Business development 11 November 2016

How your small business can thrive by dropping the hard sell

sales pitch
Attempting to push potential customers into a sale can drive them away

Here, franchise director at nationwide vehicle retailer Lookers, Duncan McPhee, focuses on a crucial aspect of ensuring continued growth as a small business – sales. He explains how dropping the hard sell is often more likely to lead to long-term growth.

No matter how small or large your business is, if you want to see continued growth, it’s crucial that you think long-term with your business strategy.

In years gone by, the so-called hard sell has yielded great results for companies of all sizes. However, in the digital age, anyone who walks into a showroom or store will have done their research online and therefore know all of the important details about the products and services you’re offering.

If you try to use ‘old school’ tactics to push potential customers into a sale that might not be right for them, they’re likely to know based on the research they’ve already done, and this can break down any chance of a sale.

So, what can you do to improve your sales in lieu of pushing to close every deal?

In my opinion, you’re likely to see much better results if you drop the hard sell altogether and instead focus on providing the best possible customer service. Building strong relationships with potential customers is the key to long-term success in any sector, no matter what size your business is.

If you’re a small business, this can actually be a competitive advantage, as consumers are a lot less likely to see you as a faceless corporation, and are therefore more inclined to trust your word when you give them honest advice.

If you can create and maintain a relationship with your target market based on trust, you’re sure to succeed, and pushing the hard sell on consumers is totally counterproductive to this.

So, if you’re planning on growing your business, make sure you remain reliable, and always deliver what you promise to your customer base.

This will go a long way to building lasting relationships, which are so much more important for your long-term success than upselling to a few customers while you’re at the beginning of your journey, at the risk of losing the rest of your customer base’s loyalty.

Here at Lookers, our ethos is “for you, for life”, and that’s because we’re much more interested in creating customers who come back to us again and again, than squeezing an extra few hundred pounds out of a single sale.

This is reflected in the way we approach every interaction with customers, as we want them to have a positive experience with our brand that makes us their go-to dealership when they next come to change car.
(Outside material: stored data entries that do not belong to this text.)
Calculated properties

gamma-InSe, p-type conduction by HSE06 + spin-orbit coupling -> 300 K Seebeck coefficient when doped to 1e+18 carriers per cubic centimeter 420 μV/K, 300 K Seebeck coefficient when doped to 1e+19 carriers per cubic centimeter 228 μV/K, 300 K Seebeck coefficient when doped to 1e+20 carriers per cubic centimeter 78 μV/K, 300 K Seebeck coefficient when doped to 1e+21 carriers per cubic centimeter 19 μV/K
BaGa2O4 (Cc), holes by HSE06 + spin-orbit coupling (remark: The holes are so heavy that they may hop rather than move in bands, which the calculation assumes) -> 300 K Seebeck coefficient when doped to 1e+18 carriers per cubic centimeter 743 μV/K, 300 K Seebeck coefficient when doped to 1e+19 carriers per cubic centimeter 545 μV/K, 300 K Seebeck coefficient when doped to 1e+20 carriers per cubic centimeter 348 μV/K, 300 K Seebeck coefficient when doped to 1e+21 carriers per cubic centimeter 158 μV/K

Computed values

CuBSeS in Cc was studied in DFT (r2SCAN), where its Se rms displacement ⟨u²⟩^(1/2) per Cartesian component at 0 K equals 3.7 pm and its Se rms displacement ⟨u²⟩^(1/2) per Cartesian component at 300 K equals 7.1 pm.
PET-OMat-S (machine-learned potential) run on Cd2MnS3 [P63mc, no. 186], +2% biaxial strain in the (11-20) plane (remark: not the ground state) finished: lowest q = 0 optical phonon frequency ν_opt (minus sign if imaginary) = 25.66 cm-1
r2SCAN run on Ca4Zn [I4/mmm, no. 139] finished: lowest q = 0 optical phonon frequency ν_opt (minus sign if imaginary) = 67.20 cm-1
Stillinger-Weber (force field) run on Cd2HgS2Te [P3m1, no. 156] finished: lowest q = 0 optical phonon frequency ν_opt (minus sign if imaginary) = 47.36 cm-1
vdW-DF2 run on K4ZnSb2 [R-3m, no. 166] finished: lowest q = 0 optical phonon frequency ν_opt (minus sign if imaginary) = 23.60 cm-1
PBEsol run on CuHg2InSe4 [I-4] finished: lowest q = 0 optical phonon frequency ν_opt (minus sign if imaginary) = 29.13 cm-1
optB88-vdW run on D022 NbAl3 [I4/mmm], -2.4% biaxial strain in the (110) plane finished: lowest q = 0 optical phonon frequency ν_opt (minus sign if imaginary) = 169.1 cm-1
PET-MAD-S 1.6 (machine-learned potential) run on C15 TaV2 [Fd-3m, no. 227], +0.8% biaxial strain in the (111) plane finished: lowest q = 0 optical phonon frequency ν_opt (minus sign if imaginary) = 143.3 cm-1
PBEsol run on KLiMgO2 [C2/m, no. 12] finished: lowest q = 0 optical phonon frequency ν_opt (minus sign if imaginary) = 63.40 cm-1
PBEsol run on B1 GaN, +3% biaxial strain in the (110) plane (remark: doubtful: two programs disagree under PBEsol) finished: lowest q = 0 optical phonon frequency ν_opt (minus sign if imaginary) = -32.98 cm-1
r2SCAN run on HfTaNbC2 [Imm2, no. 44], +2% biaxial strain in the (001) plane finished: lowest q = 0 optical phonon frequency ν_opt (minus sign if imaginary) = 116.0 cm-1
PBEsol run on ZrPSe [Immm, no. 71] finished: lowest q = 0 optical phonon frequency ν_opt (minus sign if imaginary) = 114.7 cm-1
PBEsol run on HfRh4Zn2Ga [P4/mmm] finished: lowest q = 0 optical phonon frequency ν_opt (minus sign if imaginary) = 110.5 cm-1, ab-plane electron-phonon resistivity at room temperature = 8.438 μΩ cm, phonon contribution to the c-axis resistivity at room temperature = 7.482 μΩ cm, λe-ph = 0.090, average distance an electron travels between collisions at room temperature = 32.36 nm
MACE-MPA-0+D3(BJ) (machine-learned potential) run on InTe [C2/m, no. 12], on the lattice of InSe finished: lowest q = 0 optical phonon frequency ν_opt (minus sign if imaginary) = 23.74 cm-1
PBEsol+D4 run on MgSe [P42/mnm, no. 136], -0.8% biaxial strain in the (100) plane finished: lowest q = 0 optical phonon frequency ν_opt (minus sign if imaginary) = 22.36 cm-1, mean clamped-ion dielectric constant = 4.571, long-wavelength index of refraction (isotropic average) = 2.138; vs lab value: unstrained MgSe (phase not stated): refractive index = 2.42 (at 589 nm); unstrained MgSe (rock salt, Fm-3m): electronic permittivity = 5.9
MACE-MPA-0 (machine-learned potential) run on Ba3Mg3AsN2H3 [R3, no. 146] finished: lowest q = 0 optical phonon frequency ν_opt (minus sign if imaginary) = 46.16 cm-1
PET-OMat-S (machine-learned potential) run on MnAlGe [I4mm] finished: lowest q = 0 optical phonon frequency ν_opt (minus sign if imaginary) = 223.8 cm-1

In practice, this means that providing customers with aftersales support, advice, and repairs is just as important as closing the initial sale.

Take a look at your own industry and think about what you can do to gain your target market’s trust and loyalty. This will almost certainly include providing an exceptional, personalised customer experience, and may also involve sharing industry knowledge on your company website and through your social media channels without being overly salesy.

The hard sell is likely to be counterproductive, and you should make the transition away from it as soon as possible for the best chance of successfully growing your small business in the long-term.